Weird behavior with variable length attributes

Hi,

I am experimenting with variable length attributes using Python bindings. I am experiencing some unexpected behaviors. For instance, if all the subarrays have the same length, I get a buffer conversion error.

# Array creation
ctx = tiledb.default_ctx()

dim = tiledb.Dim(name="dimension", domain=(0, 10000), tile=100, dtype=np.int64)
domain = tiledb.Domain(dim)

attr = tiledb.Attr(name="attr", dtype=np.int64, var=True)

schema = tiledb.ArraySchema(domain=domain, sparse=False, attrs=[attr])
tiledb.Array.create(array_path, schema, overwrite=True)
# fails if all subarrays have the same length here
x = [
    np.array([0,1,2,3], dtype=np.int64),
    np.array([0,1,2,3], dtype=np.int64),
] 

with tiledb.open(array_path, 'w') as A:
    A[0 : len(x)] = np.array(x, dtype='O')

And then I get TileDBError: Failed to convert buffer for attribute: 'attr'.
But, even if one sub-array has a different size, it works.

And also if only one sub-array is provided, regardless of its content, I get the same buffer conversion error.

# fails
x = [
    np.array([0,1,2,3], dtype=np.int64)
]

with tiledb.open(array_path, 'w') as A:
    A[0 : len(x)] = np.array(x, dtype='O')

Am I missing something here or maybe it is a bug?

Thanks.

Hi @yortuc,

This is a known limitation where Numpy coalesces homogenous subarrays.

My recommended workaround would be to add None at the end of x and slice it away when writing to the array.

x = [
    np.array([0,1,2,3], dtype=np.int64),
    np.array([0,1,2,3], dtype=np.int64),
    None
] 

with tiledb.open(array_path, 'w') as A:
    A[0 : len(x)-1] = np.array(x, dtype='O')[:-1]

Thanks.

2 Likes

Hi,

It works, thanks a lot.

== Problem ==
Check each statement against the thread on variable length attributes. For each one, reply yes or no and quote the words that decide it.
1. The write still fails when one of the sub-arrays differs in size.
2. The reply describes the behavior as a known limitation.
3. The recommended workaround places None at the start of x.

== Source material ==
Relaxed structures: VFeP2S6

Hydrostatic pressure was applied to VFeP2S6. The atoms and the lattice relaxed at each pressure.

VFeP2S6 (C2), at 1 GPa, spin-polarized, relaxed in rVV10:
{"group": "C2", "cell": {"a": 5.815, "b": 10.425, "c": 6.534, "beta": 106.79}, "sites": [["Fe", "2a", 0, 0.6881, 0], ["P", "4c", 0.0548, 0.9987, 0.1763], ["S", "4c", 0.2338, 0.4966, 0.246], ["S", "4c", 0.2457, 0.3313, 0.7438], ["S", "4c", 0.2488, 0.1677, 0.2558], ["V", "2a", 0, 0.3233, 0]]}

VFeP2S6 (C2), at 2 GPa, spin-polarized, relaxed in rVV10:
{"group": "C2", "cell": {"a": 5.785, "b": 10.386, "c": 6.449, "beta": 106.87}, "sites": [["Fe", "2a", 0, 0.6883, 0], ["P", "4c", 0.0553, 0.9987, 0.1784], ["S", "4c", 0.2329, 0.4967, 0.2483], ["S", "4c", 0.2446, 0.3309, 0.7405], ["S", "4c", 0.2498, 0.6681, 0.7409], ["V", "2a", 0, 0.3229, 0]]}

VFeP2S6 (C2), at 3 GPa, spin-polarized, relaxed in rVV10:
{"group": "C2", "cell": {"a": 5.757, "b": 10.35, "c": 6.379, "beta": 106.89}, "sites": [["Fe", "2a", 0, 0.6885, 0], ["P", "4c", 0.0556, 0.9987, 0.1801], ["S", "4c", 0.2317, 0.4969, 0.25], ["S", "4c", 0.2438, 0.3304, 0.7378], ["S", "4c", 0.2488, 0.6684, 0.7383], ["V", "2a", 0, 0.3225, 0]]}

VFeP2S6 (C2), at 4 GPa, spin-polarized, relaxed in rVV10:
{"group": "C2", "cell": {"a": 5.73, "b": 10.315, "c": 6.323, "beta": 106.97}, "sites": [["Fe", "2a", 0, 0.6887, 0], ["P", "4c", 0.0562, 0.9987, 0.1816], ["S", "4c", 0.231, 0.497, 0.2513], ["S", "4c", 0.2429, 0.3301, 0.7356], ["S", "4c", 0.2475, 0.6687, 0.7361], ["V", "2a", 0, 0.3222, 0]]}

Relaxed structures: NiSe

One point defect at a time was put into NiSe: Se vacancy; Ni-on-Se antisite. The perfect cell has 32 atoms. Its lattice was held, and the atoms relaxed.

A neutral Se vacancy in NiSe (P63/mmc), 32-atom cell, relaxed in r2SCAN (VASP):
{"group": "P-6m2", "cell": {"a": 7.304, "c": 10.524}, "sites": [["Ni", "2h", "1/3", "2/3", 0.1232], ["Ni", "2h", "1/3", "2/3", 0.3708], ["Ni", "6n", 0.3283, 0.1641, 0.3753], ["Ni", "6n", 0.3599, 0.1799, 0.1277], ["Se", "1b", 0, 0, 0.5], ["Se", "2i", "2/3", "1/3", 0.2663], ["Se", "3j", 0.5033, 0.0066, 0], ["Se", "3k", 0.0082, 0.5041, 0.5], ["Se", "6n", 0.1624, 0.3248, 0.2378]]}

A neutral Se vacancy in NiSe (P63/mmc), 32-atom cell, relaxed in PBEsol (Quantum ESPRESSO):
{"group": "P-6m2", "cell": {"a": 7.298, "c": 10.206}, "sites": [["Ni", "2h", "1/3", "2/3", 0.124], ["Ni", "2h", "1/3", "2/3", 0.3714], ["Ni", "6n", 0.3281, 0.164, 0.3752], ["Ni", "6n", 0.3578, 0.1789, 0.1275], ["Se", "1b", 0, 0, 0.5], ["Se", "2i", "2/3", "1/3", 0.2657], ["Se", "3j", 0.5022, 0.0043, 0], ["Se", "3k", 0.0074, 0.5037, 0.5], ["Se", "6n", 0.1623, 0.3245, 0.2387]]}

A neutral Ni-on-Se antisite in NiSe (P63/mmc), 32-atom cell, relaxed in r2SCAN (VASP):
{"group": "P-6m2", "cell": {"a": 7.304, "c": 10.524}, "sites": [["Ni", "1a", 0, 0, 0], ["Ni", "2h", "1/3", "2/3", 0.1245], ["Ni", "2h", "1/3", "2/3", 0.3729], ["Ni", "6n", 0.334, 0.167, 0.3746], ["Ni", "6n", 0.3353, 0.1677, 0.1239], ["Se", "1b", 0, 0, 0.5], ["Se", "2i", "2/3", "1/3", 0.2552], ["Se", "3j", 0.501, 0.0019, 0], ["Se", "3k", 0.0053, 0.5027, 0.5], ["Se", "6n", 0.1626, 0.3252, 0.2408]]}

A neutral Ni-on-Se antisite in NiSe (P63/mmc), 32-atom cell, relaxed in PBEsol (Quantum ESPRESSO):
{"group": "P-6m2", "cell": {"a": 7.298, "c": 10.206}, "sites": [["Ni", "1a", 0, 0, 0], ["Ni", "2h", "1/3", "2/3", 0.1252], ["Ni", "2h", "1/3", "2/3", 0.3736], ["Ni", "6n", 0.3342, 0.1671, 0.3748], ["Ni", "6n", 0.3351, 0.1676, 0.1242], ["Se", "1b", 0, 0, 0.5], ["Se", "2i", "2/3", "1/3", 0.2531], ["Se", "3j", 0.5002, 0.0005, 0], ["Se", "3k", 0.004, 0.502, 0.5], ["Se", "6n", 0.1628, 0.3255, 0.242]]}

== Exercise answer ==
1. No: "even if one sub-array has a different size, it works"
2. Yes: "This is a known limitation where Numpy coalesces homogenous subarrays."
3. No: "add None at the end of x"